The divide, then, is real, and it is fuelled by lasting, deep disagreements over matters on which it is in their nature to disagree. But it is also in their blood to turn on their own "sides". When Peter recently attacked the Tory party, and David Cameron's leadership in particular, he shocked – and offended – many of his own cult of fans and followers.

Those who knew Peter however, were unsurprised. A former leftist, Peter was never comfortable with some of his new allies on the right. He had frequently told friends he preferred Labour conferences to Tory ones, partly at least because the people were nicer and better company. But there was another, deeper factor, which provides context for Peter's antagonism towards the Conservatives: it fits into a life-long Hitchens-esque pattern, pioneered by his older brother, of fierce independence.

There are similarities that go beyond looks, voice, and even their mutual use of controversialist stunts to sustain their profiles. They share, for example, a love of argument, and a disdain for mainstream partisan politics and conventional wisdom. "You won't find either of us careerist boot-lickers or attached to any political party", Peter says. " Neither of us is in the mainstream or ever will be".

But if the brothers are similar in tactics and style, they certainly differ in person as in politics. Peter's highly intelligent wife, Eve, stays at home to perform what Peter describes as "the most honourable job in the world" – bringing up her side of the next generation of Hitchenses (they have three children, all of whom were brought up with strict anti-TV guidelines).

Christopher – whose lifestyle with second wife Carol Blue was recently described in a recent profile in The New Yorker as that which "a spirited thirteen-year-old boy might hope adulthood to be"– has, until recently at least, been considered in bien-pensant circles as the more fashionable Hitchens brother.

Peter is dubbed "Bonkers" in opinion columns by his colleagues in the British press. This tactic, he says, is the old Soviet trick of dismissing outsiders as madmen. He has long been viewed as a right-wing monster, the kind you'd never have round the house, for fear of him saying something offensive. Like many assumptions about the Hitchens brothers, it is false. He is a loner, but the fact that Peter may actually be likeable is one of Fleet Street's best kept secrets.

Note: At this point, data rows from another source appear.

C10H16MgO14 (P2/m): calculated and measured properties

Volume. Calculations give 8.76 Å³/atom with r²SCAN+rVV10. Measurements give 9.13 Å³/atom (150 K, diffraction).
Benchmark for BaYFe2O5 (P4/mmm)

Néel temperature. Experiment gives 425 K. Calculations give 570 K with r²SCAN.

Lattice constant a. Measurements give 3.925 Å (diffraction). Calculations give 3.849 Å with GGA-PBEsol.

Volume. In the lab it is 12.94 Å³/atom (diffraction) and 12.95 Å³/atom (diffraction). Calculations give 12.82 Å³/atom with r²SCAN+U, 12.87 Å³/atom with GGA-PBE, 13.49 Å³/atom with SevenNet-0 (machine-learned potential) and 11.96 Å³/atom with GGA-PBEsol.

How well do first-principles methods describe MnAu2(CN)8·8H2O (P-1)?

Volume. Calculations give 12.04 Å³/atom with r²SCAN+rVV10. Experiment gives 12.89 Å³/atom (293 K, diffraction).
How well do first-principles methods describe Cu2(OH)3Cl (Pnma)?

Formation energy
- calculated, r²SCAN+U: -0.974 eV/atom
- calculated, r²SCAN: -0.917 eV/atom
- expt.: -396.2 kcal/mol for Cu4Cl2(OH)6, or -0.9545 eV/atom (formation enthalpy, atacamite)

Volume
- calculated, r²SCAN: 10.45 Å³/atom
- calculated, r²SCAN+U: 10.47 Å³/atom
- expt.: 10.48 Å³/atom (diffraction)
- expt.: 10.49 Å³/atom (diffraction)

Density
- calculated, r²SCAN: 3.77 g/cm³
- calculated, r²SCAN+U: 3.76 g/cm³
- expt.: 3.76 g/cm³ (atacamite, specific gravity)
- expt.: 3.75 g/cm³ (atacamite)
- expt.: 3.8 g/cm³ (atacamite, specific gravity)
How well do first-principles methods describe β-SO3?

Density. Calculations give 2.5 g/cm³ with optB86b-vdW, 2.48 g/cm³ with r2SCAN+rVV10 and 2.39 g/cm³ with DFT (r2SCAN). Measurements give 2.42 g/cm³ (asbestos-like form).

Volume. Calculations give 13.4 Å³/atom with r2SCAN+rVV10, 13.31 Å³/atom with optB86b-vdW and 13.92 Å³/atom with DFT (r2SCAN). Experiment gives 13.78 Å³/atom (diffraction).

Formation energy. Calculations give -1.117 eV/atom with DFT (r2SCAN), -1.137 eV/atom with r2SCAN+rVV10 and -1.101 eV/atom with optB86b-vdW. Experiment gives -454.51 kJ/mol, or -1.1777 eV/atom (formation enthalpy, beta), -105.92 kcal/mol, or -1.1483 eV/atom (formation enthalpy, β, 298 K) and -454.5 kJ/mol, or -1.178 eV/atom (formation enthalpy, β, 298 K).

Benchmark for Ba5In2Sb6 (Pbam)

Density
- calculated, r2SCAN+rVV10: 5.53 g/cm³
- calculated, DFT-r2SCAN: 5.42 g/cm³
- measured: 5.59 g/cm³ (orthorhombic, calculated from lattice parameters)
Benchmark for BaZnFe6O11 (R-3m)

Density. Calculations give 5.43 g/cm³ with r2SCAN+U. Measurements give 5.46 g/cm³ (Y-type hexaferrite (Zn2Y), single crystal), 5.41 g/cm³ (Y-type hexagonal ferrite, X-ray density) and 5.4 g/cm³ (Y-type hexaferrite, X-ray density).

Net moment. Calculations give 0.526 μB/atom with r2SCAN+U. In the lab it is 0.484 μB (saturation moment per atom, Y-type hexaferrite).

SnI2O6F2 (P21): theory against experiment

Band gap
- calculated, optB88-vdW: 3.48 eV
- calculated, hybrid DFT (HSE06): 4.97 eV
- calculated, TM: 3.75 eV
- calculated, r2SCAN+rVV10: 4.01 eV
- calculated, HSE06+D3: 5.01 eV
- calculated, r2SCAN+D3(BJ): 4.03 eV
- calculated, HISS: 5.79 eV
- calculated, rVV10: 3.07 eV
- calculated, r2SCAN+SOC: 4.04 eV
- measured: 4.08 eV

Volume
- calculated, r2SCAN+D3(BJ): 14.65 Å³/atom
- calculated, r2SCAN+rVV10: 14.45 Å³/atom
- calculated, HSE06+D3: 14.91 Å³/atom
- calculated, CHGNet 0.3.0+D3(BJ) (machine-learned potential): 14.81 Å³/atom
- calculated, rVV10: 15.04 Å³/atom
- measured: 14.82 Å³/atom (293 K, diffraction)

Similarly, myths surround Christopher, chief among them that he's a hopeless drunk. While he has admitted that he regularly drinks enough to "stun or kill a mule", he defends his professionalism fiercely, pointing out that he has "never missed a deadline".

In so many ways, politically, literally, religiously, the Hitchens brothers are miles apart. Occasionally they come together and clash in public. But whichever way the ever-changing, unpredictable new world order spins, it's a safe bet that they at least, will remain permanently in opposition.